Start of DOCUMENT EXTRACT
All Products
Search
Document Center

ApsaraDB for SelectDB:Test performance with the TPC-DS benchmark

Last Updated:Dec 20, 2025

ApsaraDB for SelectDB is designed to provide high-performance and user-friendly data analytics services. SelectDB delivers high performance in scenarios such as wide table aggregation, multi-table join queries, and high-concurrency point queries. This topic describes how to use the TPC-DS benchmark to test the performance of complex queries in SelectDB within a Linux environment and provides the test results.

Overview

The Transaction Processing Performance Council Decision Support Benchmark (TPC-DS) is a decision support benchmark developed by the Transaction Processing Performance Council (TPC). It evaluates the performance of different systems in handling complex queries and large-scale data analytics.

TPC-DS is designed to simulate complex decision-making in real-world business scenarios. It tests system performance using a series of complex queries and data operations. These operations include joins, aggregations, sorting, filtering, and subqueries. The queries cover a range of scenarios from simple to complex, such as report generation, data mining, and online analytical processing (OLAP).

Preparations

Step 1: Prepare a target instance

  1. Prepare a SelectDB instance.

    If you already have a target instance, verify that its configuration meets the following requirements.

    If you do not have a target instance, you can create one.

    The instance used for this performance test must meet the following requirements.

    • The SelectDB Core version must be 4.1 or later.

      If your target instance has a version earlier than 4.1, you must upgrade the instance. For more information, see Upgrade the kernel version.
End of DOCUMENT EXTRACT
> _WHAT YOU HAVE TO DO_:
Which data operations does the text on testing SelectDB with the TPC-DS benchmark name as being included in the benchmark's tests? List all of them.
Start of PROVIDED RECORDS
Relaxed point defects in W5N6 (P63/mcm)

Each is one defect in a periodic cell, named by the atoms that it adds and removes. Nearby atoms may have rearranged, and its site needn't be the most stable one. Unless it was free, the lattice is the bulk crystal's, which may come from another functional.

One N vacancy (N47W40), relaxed in r2SCAN:
87
Lattice="-9.7807 0 0 4.8904 -8.4703 0 0 0 11.2041" pbc="T T T"
W -0.008 -5.656 0.005
W -4.947 -5.62 0.005
W -0.056 -2.851 0.005
W -4.898 -2.814 0.005
W -2.337 -7.056 0.079
W -7.227 -1.414 0.079
N -4.065 -6.997 1.431
N 0.826 -1.474 1.431
N 0.843 -7.027 1.483
N 3.254 -5.667 1.487
N -1.637 -5.617 1.471
N -4.124 -4.231 1.491
N 0.767 -4.24 1.491
N -6.528 -2.853 1.471
N -1.637 -2.804 1.487
N -4.047 -1.444 1.483
N -1.672 0 1.49
W -8.164 0 2.617
W -0.846 -7.057 2.722
W -5.736 -1.413 2.722
W -5.688 -7.087 2.78
W -3.25 -5.61 2.797
W 1.63 -5.623 2.812
W -5.749 -4.24 2.805
W -0.859 -4.23 2.805
W 1.641 -2.861 2.797
W -3.26 -2.848 2.812
W -0.797 -1.384 2.78
W -3.324 0 2.795
N -6.608 0 3.993
N -4.052 -7.048 4.082
N 0.815 -7.043 4.116
N -1.622 -5.677 4.108
N 3.275 -5.683 4.11
N -4.112 -4.237 4.119
N 0.778 -4.234 4.119
N -6.512 -2.793 4.108
N -1.616 -2.787 4.11
N -8.942 -1.423 4.082
N -4.075 -1.427 4.116
N -1.666 0 4.092
W -2.466 -7.075 5.567
W 2.441 -7.068 5.593
W -4.901 -5.66 5.593
W -0.009 -5.672 5.594
W -4.899 -2.798 5.594
W -0.011 -2.81 5.593
W -7.356 -1.396 5.567
W -2.449 -1.402 5.593
N -5.715 -7.034 7.094
N -0.838 -7.031 7.094
N -3.281 -5.69 7.094
N 1.602 -5.67 7.085
N -5.69 -4.234 7.086
N -0.8 -4.236 7.086
N -8.171 -2.78 7.094
N -3.289 -2.8 7.085
N -5.729 -1.44 7.094
N -0.825 -1.437 7.094
N -8.124 0 7.101
N -3.238 0 7.086
W -4.087 -7.092 8.427
W 0.791 -7.087 8.402
W -1.66 -5.623 8.413
W 3.234 -5.621 8.393
W -4.055 -4.241 8.4
W 0.836 -4.229 8.4
W -6.55 -2.848 8.413
W -1.657 -2.849 8.393
W -8.978 -1.378 8.427
W -4.099 -1.383 8.402
W -6.493 0 8.408
W -1.602 0 8.396
N -0.834 -7.034 9.717
N 4.049 -7.032 9.712
N -3.299 -5.68 9.738
N 1.597 -5.67 9.711
N -5.695 -4.241 9.716
N -0.805 -4.229 9.716
N -3.293 -2.801 9.711
N 1.592 -2.791 9.738
N -5.724 -1.436 9.717
N -0.841 -1.439 9.712
N -3.233 0 9.715
N -8.09 0 9.765
W 2.456 -7.052 11.199
W -2.434 -1.418 11.199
End of PROVIDED RECORDS
> _RESPONSE FOR THIS EXERCISE_:
- Joins
- Aggregations
- Sorting
- Filtering
- Subqueries